I realize that times are tough, but this is getting ridiculous. A few months ago, an Old Greenwich real estate office was spending its energy trying to avoid paying a commission on a simple rental listing. Today, a Ridgefield realtor moved up a notch to a full sale on 15 Linwood Avenue, a bank-owned property that, unlike any of its other Connecticut properties, was never listed on either Greenwich’s or Connecticut’s MLS. While it was listed on Craig’s list by a New Jersey -based agent with the delightful name of “Miami Joe”, I wonder whether the bank trying to recoup its losses on this house will feel that that was a proper way to market it?
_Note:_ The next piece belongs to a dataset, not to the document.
First-principles data

At the PET-OMat-S (machine-learned potential) level, Al3GaS4Se2 (Cm, no. 8) shows a volume of 25 Å³ per atom.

In any event, the deal closed today (at $1.167 million for anyone keeping track of comparable sales out there) and the lawyers are holding onto the commission due while I sue. Hey, I’ve got time, and the money isn’t going anywhere, but this whole real estate business is getting interesting – we used to scratch and claw each other to get clients and listings, now the real fighting begins after the sale.

If I read this correctly, you just tagged CB as “Dirty Rotten Scoundrels.”
So I hope your “speak truth and live free” doctrine holds up in court.
I think the Ridgefield office may now be the regional office. They closed down their much much larger Danbury office.
Talk to Nancy McDonald there.
Tell me again, but just make it simple for simple little minds like mine.
Are you saying that after working with your clients on numerous properties, negotiating at least two offers on properties, that the commissions due to you are not forthcoming?
Did Coldwell receive any of the commissions, have they withheld your portion? Sound very strange. What is going on. Is that 2.5 % of $1.16mil, that you have to fight for?
When I sign a buyers agreement, does it say that I have to pay any commissions due should the buyers agent not be paid by the seller? Sounds scary. More scary than the Glen Beck show and most of the time I can’t look.
To be fair to the other side, Anon, we just have a serious disagreement as to what we did agree to: a 4% – 2% split (their position) or a 3%-3%. Because the property was never listed in Greenwich, the standard MLS contract which addresses this issue was not used, and we’re going on verbal representations and two different memories of what was said and what was agreed to. Not the end of the world, either way, and Miami Joe actually did a good job selling this place, once the property was exposed. Oh well.